### Problem to work on
Look below for the line that has "MgRhPdGa; F-43m; neutral". Set down the lines from there through the line that has "Al₂LaPd₄Y; P-6m2; neutral", exactly as written.

====== Source data

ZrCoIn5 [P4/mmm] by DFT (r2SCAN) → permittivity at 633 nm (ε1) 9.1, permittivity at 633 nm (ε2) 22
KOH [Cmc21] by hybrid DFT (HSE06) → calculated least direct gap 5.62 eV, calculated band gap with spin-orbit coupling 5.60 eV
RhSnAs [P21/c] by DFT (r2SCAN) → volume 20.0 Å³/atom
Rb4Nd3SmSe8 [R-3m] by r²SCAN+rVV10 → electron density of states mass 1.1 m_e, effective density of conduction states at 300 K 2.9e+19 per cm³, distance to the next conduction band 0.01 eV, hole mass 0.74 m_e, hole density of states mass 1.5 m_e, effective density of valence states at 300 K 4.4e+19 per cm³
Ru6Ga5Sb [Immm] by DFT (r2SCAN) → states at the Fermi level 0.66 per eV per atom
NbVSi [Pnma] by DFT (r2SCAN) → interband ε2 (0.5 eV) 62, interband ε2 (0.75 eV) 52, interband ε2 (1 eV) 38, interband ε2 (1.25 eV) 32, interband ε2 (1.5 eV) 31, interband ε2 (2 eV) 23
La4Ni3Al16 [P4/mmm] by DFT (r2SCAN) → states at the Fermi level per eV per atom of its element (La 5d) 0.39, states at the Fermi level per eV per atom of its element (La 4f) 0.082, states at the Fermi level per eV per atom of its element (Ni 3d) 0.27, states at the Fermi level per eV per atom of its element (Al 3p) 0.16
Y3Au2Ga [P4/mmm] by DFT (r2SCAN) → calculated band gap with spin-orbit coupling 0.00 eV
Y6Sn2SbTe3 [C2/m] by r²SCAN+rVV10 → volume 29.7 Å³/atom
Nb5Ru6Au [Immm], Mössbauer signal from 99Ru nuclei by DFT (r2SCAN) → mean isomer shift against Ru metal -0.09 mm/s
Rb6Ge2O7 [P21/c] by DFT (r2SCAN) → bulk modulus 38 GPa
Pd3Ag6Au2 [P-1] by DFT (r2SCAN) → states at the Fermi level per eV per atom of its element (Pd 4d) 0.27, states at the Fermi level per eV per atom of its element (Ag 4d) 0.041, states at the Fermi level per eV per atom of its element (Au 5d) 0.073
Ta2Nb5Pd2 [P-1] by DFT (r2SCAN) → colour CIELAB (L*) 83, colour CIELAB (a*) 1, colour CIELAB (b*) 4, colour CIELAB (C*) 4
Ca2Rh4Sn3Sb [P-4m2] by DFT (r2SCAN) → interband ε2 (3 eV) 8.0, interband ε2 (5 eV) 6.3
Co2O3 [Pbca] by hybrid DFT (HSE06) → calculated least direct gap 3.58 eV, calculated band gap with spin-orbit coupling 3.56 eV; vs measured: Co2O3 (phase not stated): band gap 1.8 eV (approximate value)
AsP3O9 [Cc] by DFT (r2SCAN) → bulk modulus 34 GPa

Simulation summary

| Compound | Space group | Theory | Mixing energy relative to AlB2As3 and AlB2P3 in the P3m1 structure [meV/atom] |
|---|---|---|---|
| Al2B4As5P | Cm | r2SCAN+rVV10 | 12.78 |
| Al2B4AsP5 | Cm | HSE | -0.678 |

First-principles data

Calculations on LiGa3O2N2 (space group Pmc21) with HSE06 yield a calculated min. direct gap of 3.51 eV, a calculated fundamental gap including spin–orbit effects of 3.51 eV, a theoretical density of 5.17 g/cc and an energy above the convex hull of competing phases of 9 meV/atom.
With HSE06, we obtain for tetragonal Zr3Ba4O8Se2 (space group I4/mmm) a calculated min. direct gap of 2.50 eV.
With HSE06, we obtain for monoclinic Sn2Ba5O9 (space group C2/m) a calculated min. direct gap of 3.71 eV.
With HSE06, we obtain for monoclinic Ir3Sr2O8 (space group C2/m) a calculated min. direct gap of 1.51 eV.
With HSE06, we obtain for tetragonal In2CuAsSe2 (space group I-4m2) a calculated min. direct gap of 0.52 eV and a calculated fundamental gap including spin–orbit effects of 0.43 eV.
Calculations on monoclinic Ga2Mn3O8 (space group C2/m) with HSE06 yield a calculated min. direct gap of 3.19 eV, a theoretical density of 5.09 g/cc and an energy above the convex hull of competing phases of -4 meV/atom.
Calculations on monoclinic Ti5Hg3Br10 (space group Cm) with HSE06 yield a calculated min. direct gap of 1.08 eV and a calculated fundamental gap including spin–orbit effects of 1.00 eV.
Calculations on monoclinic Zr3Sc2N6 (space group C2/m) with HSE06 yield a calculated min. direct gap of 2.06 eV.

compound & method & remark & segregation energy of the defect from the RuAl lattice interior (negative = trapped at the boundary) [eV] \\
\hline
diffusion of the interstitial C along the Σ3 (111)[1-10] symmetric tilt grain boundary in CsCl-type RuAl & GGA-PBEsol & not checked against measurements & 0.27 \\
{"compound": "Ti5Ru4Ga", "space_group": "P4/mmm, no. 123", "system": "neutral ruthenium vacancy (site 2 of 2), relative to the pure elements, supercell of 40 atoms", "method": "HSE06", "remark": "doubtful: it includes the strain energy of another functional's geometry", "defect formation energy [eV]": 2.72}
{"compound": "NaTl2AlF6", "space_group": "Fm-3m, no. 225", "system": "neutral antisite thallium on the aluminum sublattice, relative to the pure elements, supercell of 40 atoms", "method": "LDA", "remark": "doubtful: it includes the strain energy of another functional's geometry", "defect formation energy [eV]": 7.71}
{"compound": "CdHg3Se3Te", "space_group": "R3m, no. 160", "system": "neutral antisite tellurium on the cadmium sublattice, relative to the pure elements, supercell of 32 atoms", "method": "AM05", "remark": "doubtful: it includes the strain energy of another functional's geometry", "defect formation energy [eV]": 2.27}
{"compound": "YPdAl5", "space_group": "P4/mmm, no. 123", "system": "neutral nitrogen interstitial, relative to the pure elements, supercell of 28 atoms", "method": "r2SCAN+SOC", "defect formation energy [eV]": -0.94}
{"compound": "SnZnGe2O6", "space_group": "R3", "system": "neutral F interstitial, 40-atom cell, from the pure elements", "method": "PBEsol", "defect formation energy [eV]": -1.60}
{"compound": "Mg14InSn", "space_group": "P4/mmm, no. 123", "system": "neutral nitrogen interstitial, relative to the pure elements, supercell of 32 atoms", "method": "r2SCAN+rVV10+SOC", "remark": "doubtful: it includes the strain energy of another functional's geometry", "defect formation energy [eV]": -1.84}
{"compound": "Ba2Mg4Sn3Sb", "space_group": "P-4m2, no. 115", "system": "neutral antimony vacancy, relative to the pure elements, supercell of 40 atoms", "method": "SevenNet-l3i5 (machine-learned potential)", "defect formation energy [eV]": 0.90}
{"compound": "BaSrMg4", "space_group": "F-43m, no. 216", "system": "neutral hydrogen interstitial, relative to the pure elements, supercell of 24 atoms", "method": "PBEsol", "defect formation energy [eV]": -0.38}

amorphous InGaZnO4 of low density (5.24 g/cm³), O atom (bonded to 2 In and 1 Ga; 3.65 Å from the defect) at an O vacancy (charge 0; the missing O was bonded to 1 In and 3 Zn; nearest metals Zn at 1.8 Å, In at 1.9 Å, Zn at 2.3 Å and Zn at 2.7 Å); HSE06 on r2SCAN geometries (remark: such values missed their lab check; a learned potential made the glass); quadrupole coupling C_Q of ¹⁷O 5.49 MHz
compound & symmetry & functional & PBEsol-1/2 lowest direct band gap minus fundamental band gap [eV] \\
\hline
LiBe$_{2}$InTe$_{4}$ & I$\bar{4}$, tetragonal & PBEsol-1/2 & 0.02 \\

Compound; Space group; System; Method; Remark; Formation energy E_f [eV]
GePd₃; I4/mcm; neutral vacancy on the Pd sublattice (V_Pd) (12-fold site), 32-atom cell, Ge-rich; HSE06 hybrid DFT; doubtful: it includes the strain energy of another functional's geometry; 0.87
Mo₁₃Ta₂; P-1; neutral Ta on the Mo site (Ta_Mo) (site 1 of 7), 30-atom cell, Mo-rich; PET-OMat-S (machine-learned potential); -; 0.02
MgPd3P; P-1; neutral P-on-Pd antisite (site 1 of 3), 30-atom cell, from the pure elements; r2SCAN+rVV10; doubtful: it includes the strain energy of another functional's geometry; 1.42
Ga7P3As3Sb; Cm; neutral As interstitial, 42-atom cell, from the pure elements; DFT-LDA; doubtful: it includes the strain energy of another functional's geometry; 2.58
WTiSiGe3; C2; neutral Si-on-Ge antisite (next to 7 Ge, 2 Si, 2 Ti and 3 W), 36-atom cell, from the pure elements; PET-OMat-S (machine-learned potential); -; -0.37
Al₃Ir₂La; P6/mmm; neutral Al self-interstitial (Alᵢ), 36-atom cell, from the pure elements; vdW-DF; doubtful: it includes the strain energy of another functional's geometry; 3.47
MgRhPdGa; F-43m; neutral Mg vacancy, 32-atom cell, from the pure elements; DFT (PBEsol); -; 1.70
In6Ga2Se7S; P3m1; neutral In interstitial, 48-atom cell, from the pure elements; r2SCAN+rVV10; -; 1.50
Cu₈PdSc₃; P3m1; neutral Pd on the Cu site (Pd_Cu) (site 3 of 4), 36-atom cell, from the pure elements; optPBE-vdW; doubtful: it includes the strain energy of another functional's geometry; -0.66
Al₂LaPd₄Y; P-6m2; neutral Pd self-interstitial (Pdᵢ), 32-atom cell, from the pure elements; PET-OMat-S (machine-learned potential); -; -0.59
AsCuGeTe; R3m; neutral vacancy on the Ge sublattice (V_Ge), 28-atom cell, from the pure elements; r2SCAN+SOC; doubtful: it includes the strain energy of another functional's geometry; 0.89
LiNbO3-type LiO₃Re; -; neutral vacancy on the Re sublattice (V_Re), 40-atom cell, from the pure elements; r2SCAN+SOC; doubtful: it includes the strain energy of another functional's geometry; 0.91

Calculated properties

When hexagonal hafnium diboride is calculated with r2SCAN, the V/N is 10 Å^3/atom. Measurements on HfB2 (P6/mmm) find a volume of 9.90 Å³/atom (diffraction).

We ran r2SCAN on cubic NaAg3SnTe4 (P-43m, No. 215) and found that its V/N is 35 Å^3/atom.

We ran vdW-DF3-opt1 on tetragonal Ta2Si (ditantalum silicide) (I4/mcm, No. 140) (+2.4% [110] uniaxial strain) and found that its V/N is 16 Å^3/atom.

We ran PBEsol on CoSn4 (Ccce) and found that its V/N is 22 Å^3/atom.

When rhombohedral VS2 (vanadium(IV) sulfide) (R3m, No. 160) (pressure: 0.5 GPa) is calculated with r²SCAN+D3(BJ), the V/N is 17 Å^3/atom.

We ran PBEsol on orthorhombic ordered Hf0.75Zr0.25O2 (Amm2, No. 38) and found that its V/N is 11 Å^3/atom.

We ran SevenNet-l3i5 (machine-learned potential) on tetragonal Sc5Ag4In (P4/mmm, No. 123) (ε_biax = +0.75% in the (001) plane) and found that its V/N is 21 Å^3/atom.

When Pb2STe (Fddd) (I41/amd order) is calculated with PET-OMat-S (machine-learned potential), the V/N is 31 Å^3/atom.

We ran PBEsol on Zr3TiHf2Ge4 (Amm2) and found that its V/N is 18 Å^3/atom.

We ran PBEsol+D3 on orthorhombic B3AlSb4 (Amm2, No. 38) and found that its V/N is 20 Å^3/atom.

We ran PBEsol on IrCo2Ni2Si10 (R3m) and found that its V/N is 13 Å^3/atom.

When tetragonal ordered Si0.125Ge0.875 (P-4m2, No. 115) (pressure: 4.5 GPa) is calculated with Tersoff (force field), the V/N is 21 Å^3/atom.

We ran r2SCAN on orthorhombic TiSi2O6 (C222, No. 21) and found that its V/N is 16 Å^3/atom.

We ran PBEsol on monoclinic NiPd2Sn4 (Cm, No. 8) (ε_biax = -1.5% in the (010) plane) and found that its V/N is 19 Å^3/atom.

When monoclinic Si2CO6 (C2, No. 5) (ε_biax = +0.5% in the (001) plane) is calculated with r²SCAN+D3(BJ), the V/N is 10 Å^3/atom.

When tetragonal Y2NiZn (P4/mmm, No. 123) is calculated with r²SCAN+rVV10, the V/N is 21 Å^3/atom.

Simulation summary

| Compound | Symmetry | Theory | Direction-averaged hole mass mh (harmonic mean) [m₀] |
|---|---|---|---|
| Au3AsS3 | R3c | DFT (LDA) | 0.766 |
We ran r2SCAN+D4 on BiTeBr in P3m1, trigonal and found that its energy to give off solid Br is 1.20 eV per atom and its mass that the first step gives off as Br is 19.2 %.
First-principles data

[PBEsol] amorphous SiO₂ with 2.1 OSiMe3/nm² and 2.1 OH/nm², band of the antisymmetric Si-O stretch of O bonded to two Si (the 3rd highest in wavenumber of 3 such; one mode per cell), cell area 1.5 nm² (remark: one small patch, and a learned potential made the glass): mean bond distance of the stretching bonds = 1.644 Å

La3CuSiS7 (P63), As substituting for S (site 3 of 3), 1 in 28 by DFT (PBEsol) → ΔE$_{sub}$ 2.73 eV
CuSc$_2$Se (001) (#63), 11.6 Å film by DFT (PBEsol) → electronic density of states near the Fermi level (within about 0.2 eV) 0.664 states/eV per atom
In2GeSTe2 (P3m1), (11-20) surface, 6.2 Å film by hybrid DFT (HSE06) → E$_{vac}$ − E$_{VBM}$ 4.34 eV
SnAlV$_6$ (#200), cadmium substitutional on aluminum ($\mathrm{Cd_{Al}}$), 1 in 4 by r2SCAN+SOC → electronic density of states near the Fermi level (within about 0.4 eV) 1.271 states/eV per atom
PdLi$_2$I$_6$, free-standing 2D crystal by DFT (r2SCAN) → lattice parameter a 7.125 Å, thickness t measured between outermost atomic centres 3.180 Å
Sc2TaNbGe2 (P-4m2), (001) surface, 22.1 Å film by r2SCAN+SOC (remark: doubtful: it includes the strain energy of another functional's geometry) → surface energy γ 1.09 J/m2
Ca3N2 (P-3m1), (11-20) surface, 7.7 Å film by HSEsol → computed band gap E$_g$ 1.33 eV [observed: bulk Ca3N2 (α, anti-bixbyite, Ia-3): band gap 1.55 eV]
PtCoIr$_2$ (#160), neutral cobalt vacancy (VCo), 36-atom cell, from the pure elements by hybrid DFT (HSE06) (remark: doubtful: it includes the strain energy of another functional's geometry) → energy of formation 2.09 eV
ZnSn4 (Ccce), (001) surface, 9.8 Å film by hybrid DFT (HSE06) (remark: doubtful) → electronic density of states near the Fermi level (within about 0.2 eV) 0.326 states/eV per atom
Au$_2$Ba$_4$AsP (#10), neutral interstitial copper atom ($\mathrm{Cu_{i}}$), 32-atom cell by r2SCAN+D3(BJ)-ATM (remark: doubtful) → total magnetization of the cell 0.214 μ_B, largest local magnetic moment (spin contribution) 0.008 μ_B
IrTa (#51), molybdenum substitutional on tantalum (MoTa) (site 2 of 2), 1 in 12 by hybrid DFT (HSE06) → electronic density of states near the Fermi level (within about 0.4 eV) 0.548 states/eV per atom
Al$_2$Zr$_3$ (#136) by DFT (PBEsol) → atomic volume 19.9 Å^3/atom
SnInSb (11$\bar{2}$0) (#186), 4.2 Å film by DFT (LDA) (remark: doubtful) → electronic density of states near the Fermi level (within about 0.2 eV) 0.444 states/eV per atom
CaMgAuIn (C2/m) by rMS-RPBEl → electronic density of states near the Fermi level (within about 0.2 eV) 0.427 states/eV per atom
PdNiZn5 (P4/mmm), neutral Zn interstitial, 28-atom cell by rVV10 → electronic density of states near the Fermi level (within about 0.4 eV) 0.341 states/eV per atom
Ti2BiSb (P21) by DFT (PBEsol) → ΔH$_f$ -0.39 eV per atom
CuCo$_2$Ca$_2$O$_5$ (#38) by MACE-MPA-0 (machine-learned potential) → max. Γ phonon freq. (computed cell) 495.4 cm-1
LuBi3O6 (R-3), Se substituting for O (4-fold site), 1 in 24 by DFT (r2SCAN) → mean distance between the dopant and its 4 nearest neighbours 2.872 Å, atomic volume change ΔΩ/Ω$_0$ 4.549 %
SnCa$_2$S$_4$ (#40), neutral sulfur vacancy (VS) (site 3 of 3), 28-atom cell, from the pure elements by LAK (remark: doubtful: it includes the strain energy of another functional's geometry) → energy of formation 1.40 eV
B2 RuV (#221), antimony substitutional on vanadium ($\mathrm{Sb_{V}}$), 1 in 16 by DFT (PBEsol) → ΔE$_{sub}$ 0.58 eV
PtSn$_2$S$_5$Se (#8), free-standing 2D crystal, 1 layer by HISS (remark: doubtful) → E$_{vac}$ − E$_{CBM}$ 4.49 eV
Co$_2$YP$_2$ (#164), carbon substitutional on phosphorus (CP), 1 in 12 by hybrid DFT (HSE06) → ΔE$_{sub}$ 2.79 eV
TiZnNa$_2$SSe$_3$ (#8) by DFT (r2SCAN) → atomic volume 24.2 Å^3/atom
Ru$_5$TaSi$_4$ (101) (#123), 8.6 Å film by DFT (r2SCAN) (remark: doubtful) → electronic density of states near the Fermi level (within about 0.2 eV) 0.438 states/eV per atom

============

### Worked solution
MgRhPdGa; F-43m; neutral Mg vacancy, 32-atom cell, from the pure elements; DFT (PBEsol); -; 1.70
In6Ga2Se7S; P3m1; neutral In interstitial, 48-atom cell, from the pure elements; r2SCAN+rVV10; -; 1.50
Cu₈PdSc₃; P3m1; neutral Pd on the Cu site (Pd_Cu) (site 3 of 4), 36-atom cell, from the pure elements; optPBE-vdW; doubtful: it includes the strain energy of another functional's geometry; -0.66
Al₂LaPd₄Y; P-6m2; neutral Pd self-interstitial (Pdᵢ), 32-atom cell, from the pure elements; PET-OMat-S (machine-learned potential); -; -0.59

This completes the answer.